Tonga’s Royal family members were present in England when Queen Elizabeth II was crowned in 1953. Tongan Princess Frederica Tuita said Tonga joined the world in mourning the passing away of the leader.
“We join millions of people in sadness after hearing the news of Her Majesty’s passing. She was loved and respected by our family,” she said.
“We have so many cherished memories including this one of Her late Majesty Queen Elizabeth II with our late grandfather Baron Laufilitonga Tuita. Further right is His late Highness Prince Tu’ipelehake and behind Her Majesty is Prince Philip, Duke of Edinburgh.”
Niue was formerly known as Savage Islands when it was under the British Empire. The nation’s Premier Dalton Tagelagi has expressed his deepest sadness on “the passing of a most extraordinary woman”.

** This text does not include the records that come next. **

Computed values

BaTiSe3 (barium titanium selenide) (space group P3m1, #156), As incorporated on the Se sublattice (As(Se)) (9-fold site), 11.1% As doping; r2SCAN; lattice parameter a: 4.572 Å; c: 7.522 Å; mean distance between the dopant and its 9 nearest neighbours: 3.054 Å; atomic volume change ΔΩ/Ω_0: -0.079 %
La6Li6BiSb7 (space group R3, #146); PBEsol; mixing energy relative to La3Li3Bi4 and La3Li3Sb4 in the I-43d structure: 0.847 meV per atom
LaCdGa2Al4 (space group P4/mmm, #123); rSCAN; near-Fermi-level density of states (DOS, window half-width ≈ 0.4 eV): 0.337 states/eV per atom
BaCo2B2 (space group I4/mmm, #139), (100) slab, 12.6 Å thick; r²SCAN+rVV10; computed band gap: 0.00 eV
ordered Cd0.6Zn0.4Se0.4Te0.6 (space group R3m, #160), (11-20) slab, 8.7 Å thick; HSE06; electron affinity (EA): 3.69 eV
Mg3Y3Rh2Zn (space group P-62m, #189), (10-10) slab, 6.4 Å thick; r²SCAN+D3(BJ); surface energy per unit area: 1.46 J m-2
cubic barium zirconium oxide, Li incorporated on the Zr sublattice (Li(Zr)), 1/8 substitution; LDA (remark: doubtful: the moment doesn't fit the electron count, so bands are partly filled on this k-mesh); M_tot per cell: 2.589 μB; highest spin magnetic moment among all atomic sites: 0.279 μB
Cr3Co (space group Cmcm, #63), (001) slab, 8.0 Å thick; PBEsol+DMFT; largest long-lived d-shell local moment in the paramagnetic state: 1.627 μB; largest instantaneous d-shell magnetic moment: 2.675 μB; quasiparticle mass enhancement: 2.189
RbGeO6I (space group P312), neutral Rb interstitial, 27-atom cell; r2SCAN; computed widest gap in the density of states around E_F: 3.088 eV; computed energy gap between occupied and unoccupied states: 0.000 eV
Sr3RhIn3Sn2 (space group P31m, #157), neutral Sr vacancy (V(Sr)), pure-element reservoirs, 27-atom supercell; r2SCAN; defect formation energy: 3.10 eV
BaSrCaRuO6 (space group F-43m, #216); r2SCAN (remark: not the ground state); near-Fermi-level density of states (DOS, window half-width ≈ 0.4 eV): 0.325 states/eV per atom; spin polarization P close to the Fermi level: 96.56 %; arithmetic mean of the Voigt and Reuss shear moduli: 36.38 GPa; Hill-averaged Young's modulus: 99.49 GPa; highest spin magnetic moment among all atomic sites: 1.206 μB; Poisson's ratio from the Hill-averaged bulk and shear moduli: 0.367
CrTi2NbN4 (space group R3m, #160), neutral N vacancy (V(N)) (next to 6 Ti), pure-element reservoirs, 32-atom supercell; r²SCAN+rVV10 (remark: doubtful: it includes the strain energy of another functional's geometry); defect formation energy: 3.12 eV
BaAu4Bi (space group F-43m), Sr substituting for Ba, 25% Sr; r2SCAN; near-Fermi-level density of states (DOS, window half-width ≈ 0.4 eV): 0.307 states/eV per atom
FePt4Pd4 (space group I4/mmm, #139), neutral C interstitial (C(i)), pure-element reservoirs, 27-atom supercell; PBEsol; defect formation energy: 1.53 eV
CaMg2Y3 (space group P4/mmm, #123), Cd incorporated on the Mg sublattice (Cd(Mg)), 1/8 substitution; PBEsol; lattice parameter a: 3.733 Å; c: 12.61 Å; mean distance between the dopant and its 8 nearest neighbours: 3.211 Å; atomic volume change ΔΩ/Ω_0: -0.400 %
Mg3La3AuIn2 (space group P-62m, #189), (10-10) slab, 13.3 Å thick; r2SCAN; near-Fermi-level density of states (DOS, window half-width ≈ 0.2 eV): 1.039 states/eV per atom
G-phase Ti6Ni7Al16, Fe incorporated on the Ni sublattice (Fe(Ni)) (site 1 of 2), 1/7 substitution; HSE06; near-Fermi-level density of states (DOS, window half-width ≈ 0.4 eV): 0.298 states/eV per atom
K2Ag2GeS4 (space group Fddd, #70), (001) slab, 5.2 Å thick; HSE06; computed band gap: 3.53 eV
Y7Sc7Te2Se12 (space group R3), far pair; TM; near-Fermi-level density of states (DOS, window half-width ≈ 0.4 eV): 0.578 states/eV per atom
Mg2MnCl6 (space group C2/m, #12); r²SCAN+rVV10; magnetic moment per atom: 0.56 μB/atom
CaSn2S5 (space group Pmmn, #59), 2D slab, thickness 1 layer; optB88-vdW (remark: doubtful: it includes the strain energy of another functional's geometry); heat of formation: -0.81 eV per atom
LaCoN3 (space group P-1, #2); DD-r²SCANH; computed widest gap in the density of states around E_F: 1.176 eV; computed energy gap between occupied and unoccupied states: 1.176 eV
Sr4Ag3AuBi4 (space group P-43m); AM05; heat of formation: -0.59 eV per atom
ordered Mg0.5Cd0.5S (space group R3m, #160), (11-20) slab, 10.2 Å thick; r2SCAN; electron affinity (EA): 3.66 eV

He said her faithfulness to her duties and dedication to her people was the reflection of a most remarkable leader. He said flags will fly at half-mast to mark the Queen’s death.
The Solomon Islands have had the opportunity to host the Queen on her visit to the Pacific. Solomon Islands member of parliament Peter Kenilorea Jr posted a photograph online of his father, Sir Peter Kenilorea Snr, being knighted by the Queen.

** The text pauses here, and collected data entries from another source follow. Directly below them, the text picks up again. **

Computed values

Crystal & Symmetry & System & Functional & Remark & Result & measured \\
\hline
NbC & P$\bar{6}$m2, hexagonal & constrained to the NbN lattice & PET-OMAD-S (machine-learned potential) & - & wavenumber of the lowest-lying optical phonon at the Brillouin zone centre (negative if imaginary) 482.0 cm^-1 & - \\
B2 IrAl & Pm-3m & - & LDA & doubtful & DOS near E$_F$ (about ±0.2 eV) 0.277 states/eV per atom & - \\
Sn3ZnO4 & - & sheet, +1.5% biaxial strain in its plane & HSE06@PBE & doubtful & valence band maximum below the vacuum level 5.9 eV & - \\
In$_3$Al$_3$N$_4$P$_2$ & P3m1, trigonal & - & PBE+D3 & - & DOS near E$_F$ (about ±0.4 eV) 0.200 states/eV per atom & - \\
Zr$_3$S$_2$Se$_4$ & P$\bar{3}$m1, trigonal & - & LDA & doubtful: it includes the strain energy of another functional's geometry & ΔE$_f$ -1.5 eV atom⁻¹ & - \\
Hf$_2$ZrTiSi$_4$ & Pm, monoclinic & biaxial ε$_∥$ = -0.75%, (100) plane & PBEsol & - & DOS near E$_F$ (about ±0.2 eV) 0.270 states/eV per atom; elastic strain energy 2.030 meV per atom; average in-plane stress (σ$_{xx}$ + σ$_{yy}$)/2 (tensile > 0) -2.572 GPa & - \\
NaLiSbNbS$_6$ & R3, rhombohedral & +4.5% [0001] uniaxial strain & PBE & - & elastic strain energy 3.479 meV per atom; uniaxial stress σ (positive in tension) 1.012 GPa & - \\
InLiO & P4/mmm, tetragonal & (110) in-plane biaxial strain of +4.5%, no out-of-plane cell relaxation & rSCAN & - & DOS near E$_F$ (about ±0.2 eV) 0.148 states/eV per atom; elastic strain energy 30.71 meV per atom; average in-plane stress (σ$_{xx}$ + σ$_{yy}$)/2 (tensile > 0) 7.743 GPa & - \\
PbVN$_2$ & R$\bar{3}$m, rhombohedral & - & PBE & - & mean Fermi velocity ⟨v$_F$⟩ 4.696 10⁵ m/s & - \\
Ca$_2$BiTaO$_6$ & Pmm2, orthorhombic & - & r2SCAN+rVV10 & doubtful: it includes the strain energy of another functional's geometry & ΔE$_f$ -2.6 eV atom⁻¹ & - \\
Ga$_5$BAs$_6$ & P3m1, trigonal & - & GFN1-xTB (tight binding) & - & V/N 22 Å³/atom & - \\
cubic perovskite SrFeO$_3$ & - & antiferromagnetic order between adjacent (110) planes & PBEsol & - & DOS near E$_F$ (about ±0.4 eV) 0.306 states/eV per atom; largest atomic spin magnetic moment 2.884 μ_B; relative energy vs. the run started from ferromagnetic order 182.8 meV per Fe atom & SrFeO3 (cubic perovskite, Pm-3m): ordered moment 2.7 μB (for Fe, spiral order, near-stoichiometric oxygen) \\
Ge$_3$Si & P3m1, trigonal & - & GFN1-xTB (tight binding) & without LO-TO splitting & maximum zone-center phonon frequency (no LO-TO splitting) 323 cm^-1 & - \\
PtNi$_7$Ge$_7$Si & Cm, monoclinic & - & PBE & - & DOS near E$_F$ (about ±0.4 eV) 0.306 states/eV per atom & - \\
tetragonal perovskite BaTiO$_3$ & - & - & MACE-MPA-0+D3(BJ) (machine-learned potential) & - & V/N 13 Å³/atom & volume 12.85 Å³/atom (diffraction) \\
GaAl2BN4 & Ama2 & - & PBE & - & harmonic average of the effective mass of holes over crystal directions 0.603 mₑ; total energy with respect to the I$\bar{4}$-ordered phase 3.201 meV per atom & - \\
Ti3Cr2N5 & C2/m & +1.6% biaxial strain in the (010) plane & PBE & - & DOS near E$_F$ (about ±0.2 eV) 0.378 states/eV per atom; spin polarization around the Fermi energy -9.83 %; largest atomic spin magnetic moment 2.454 μ_B & - \\
CoNiGeSi & P4mm, tetragonal & - & PBEsol & - & ΔE$_f$ -0.4 eV atom⁻¹ & - \\
InGaP2 & P3m1 & - & PBE+D3 & doubtful: it includes the strain energy of another functional's geometry & ΔE$_f$ -0.3 eV atom⁻¹ & - \\
SrAu2Se4 & I41/a & - & LDA & - & computed direct gap E$_g$,dir 0.481 eV & - \\
ZrNb$_2$MoN$_4$ & P$\bar{3}$m1, trigonal & (11$\bar{2}$0) in-plane biaxial strain of +2%, no out-of-plane cell relaxation & PBEsol & - & DOS near E$_F$ (about ±0.2 eV) 0.376 states/eV per atom; average in-plane stress (σ$_{xx}$ + σ$_{yy}$)/2 (tensile > 0) 14.41 GPa & - \\
WMoSe$_2$Te$_2$ & P$\bar{6}$m2, hexagonal & - & PBE+D3(BJ) & - & ΔE$_f$ -0.4 eV atom⁻¹ & - \\
FeMn$_2$O$_4$ & Imm2, orthorhombic & - & PBE+U & - & ΔE$_f$ -1.9 eV atom⁻¹ & - \\
SnO2 & I-4 & - & PBE & - & V/N 24 Å³/atom & SnO2 (P42/mnm): volume 11.91 Å³/atom (diffraction) \\
TiMo$_2$SnS$_8$ & C2/m, monoclinic & biaxial ε$_∥$ = +0.8%, (001) plane & r2SCAN & - & V/N 21 Å³/atom & - \\
SrSnS3 & R3m & at 2 GPa & PBE & - & relative volume change -3.801 % & - \\
Al$_7$InN$_4$P$_4$ & Cm, monoclinic & biaxial ε$_∥$ = +3%, (010) plane & LDA & - & elastic strain energy 21.32 meV per atom; average in-plane stress (σ$_{xx}$ + σ$_{yy}$)/2 (tensile > 0) 7.390 GPa & - \\
chalcopyrite ZnGeAs$_2$ & - & (001) in-plane biaxial strain of +4.5%, no out-of-plane cell relaxation & SevenNet-l3i5 (machine-learned potential) & - & elastic strain energy 35.34 meV per atom; average in-plane stress (σ$_{xx}$ + σ$_{yy}$)/2 (tensile > 0) 4.819 GPa & - \\
Pd$_2$As & Cmc2$_1$, orthorhombic & (001) in-plane biaxial strain of +1.5%, no out-of-plane cell relaxation & LDA & - & computed band gap 0.0 eV & unstrained Pd2As (Fe2P type (C22), P-62m): band gap 0 eV (a metal, no gap) \\
SrNi$_5$ & P6/mmm, hexagonal & - & PET-OMat-S (machine-learned potential) & - & ΔE$_f$ 0.0 eV atom⁻¹ & - \\
TiO$_2$ & P6$_2$22, hexagonal & - & PBEsol & - & CBM effective mass 1.15 mₑ & TiO2 (anatase, I41/amd): electron mass 1 m_e (approximate) \\
NaSb & P2$_1$/c, monoclinic & - & LDA & - & computed band gap 0.3 eV & band gap 0.82 eV \\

“It was an honour to witness her knighting my late father in 1982. I was 10 and my sister and I were honoured to witness this solemn ceremony at Government House. It was a privilege to meet her.”
The President of French Polynesia Edouard Fritch said the life of Queen Elizabeth II marked upon “the history of the world.”
The Queen made a stop-over in French Polynesia to refuel with her husband Prince Philip on her way back from Australia in 2002.
“My sincere condolences to the family of the Queen and the people of the United Kingdom. May the Queen’s work for peace continue to reassemble the United Nations among the ‘Commonwealth’ and around the British crown. My prayers will join them in this ultimate voyage of their sovereign,” he said.
Mr Fritch reminisced on his time meeting the Queen for an hour when they discussed topics on French Polynesia, the Pacific and the Commonwealth.